*** EXCERPT PROVIDED ***

2

I have something like the following:

x <- 1:5
y <- 2:6

A <- matrix(NA,nrow=100,ncol=5)
for(i in 1:5){A[,i] <- rnorm(100,x[i],y[i])}

B <- matrix(NA,nrow=100,ncol=5)
for(i in 1:5){B[,i] <- runif(100,min=x[i],max=y[i])}

The following command creates a boxplot for the 5 columns of matrix A:

boxplot(A[,1:5])

What I would like to do now is to have a boxplot like this, where each boxplot of a column of A is plotted next to a boxplot of the corresponding column of B. The boxplots should be directly next to each other, and between pairs of boxplots of the columns 1 to 5 there should be a small distance.

Thanks in advance!

Jaap
  • 81,064
  • 34
  • 182
  • 193
  • possible duplicate of [Plot multiple boxplot in one graph](http://stackoverflow.com/questions/14604439/plot-multiple-boxplot-in-one-graph) –  Sep 16 '14 at 08:42
  • You could try: `library(reshape2);d2 <- cbind(melt(A), value2=melt(B)[,3]); library(ggplot2); dM <- melt(d2, id.var=c("Var1", "Var2")); dM$Var2 <- factor(dM$Var2); ggplot(dM, aes(x=Var2, y=value, fill=variable))+ geom_boxplot()+scale_fill_manual(values=c("blue", "red"))` – akrun Sep 16 '14 at 08:43

2 Answers2

4

Bind your matrices together columnwise, inserting NA columns:

C <- cbind(A[,1],B[,1])

*** End of EXCERPT PROVIDED ***

- _WORK ITEM_:
In the thread about boxplots for matrices A and B, what should there be between the pairs of boxplots of the columns 1 to 5?

*** MATERIAL SHOWN ***

# Machine-learning estimates for materials that may not exist

Task: estimate the ML-r²SCAN result for La2MgO4 [Pbcm] (remark: without LO-TO splitting).
Answer: highest-frequency Γ mode without LO–TO splitting 658 1/cm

- LuGd4CuO8 (Cmmm), neutral O vacancy, O-rich: ML-r2SCAN E_f 5.3 eV
- Ba₄SrGe₅O₁₅ (P4/mmm, no. 123), neutral oxygen vacancy, O-rich: ML-r2SCAN E_f 2.6 eV
- ZnInAlO₄ (zinc indium aluminum oxide) (R3m, no. 160), neutral indium vacancy, In-rich: ML-r2SCAN E_f 9.2 eV
- HSi₂N₃ (Cmc2₁, no. 36), neutral nitrogen vacancy, N-rich: ML-r2SCAN E_f 4.7 eV
- AgMg₂InSe₄ (silver magnesium indium selenide) (Pmn2₁, no. 31), neutral silver vacancy, Ag-rich: ML-r2SCAN+rVV10 E_f 1.4 eV
- Ca₃Cr₂O₇ (calcium chromium oxide) (Cmc2₁, no. 36), neutral oxygen vacancy, O-rich: ML-r2SCAN+U E_f 2.6 eV
- lithium monoboride (LiB) (Cmcm, no. 63), neutral boron vacancy, B-rich: ML-r2SCAN E_f 1.9 eV
- Y₃Hf₈Mg₁₂Zr₄ intermetallic (I4/mmm, no. 139), neutral magnesium vacancy, Mg-rich: ML-r2SCAN E_f 1.3 eV
- CaGe₂As₂ (R3̄m, no. 166), neutral arsenic vacancy, As-rich: ML-r2SCAN+rVV10 E_f 2.2 eV
- calcium pyroarsenate (Ca₂As₂O₇) (P2₁/c, no. 14), neutral calcium vacancy, Ca-rich: ML-r2SCAN E_f 11.7 eV
- ORh₂ (I4₁/a, no. 88), neutral rhodium vacancy, Rh-rich: ML-r2SCAN E_f 0.4 eV
- LaBiSe (P4/nmm), neutral La vacancy, La-rich: ML-r2SCAN E_f 5.9 eV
| Crystal | Space group | Theory | Remark | Result |
|---|---|---|---|---|
| amorphous SiO₂/HfO₂ gate stack with 75% U–25% Ga oxide dipole layer | - | ML-r²SCAN | a learned potential made the glass; this method failed a lab check; the HfO2 is largely crystalline | threshold shift -0.13 V |
| NiFeNbO₅ | #15 | ML-r2SCAN+U | without LO-TO splitting | highest zone-center phonon frequency 833 cm-1 |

*** End of MATERIAL SHOWN ***

- _ANSWER SPACE_:
A small distance.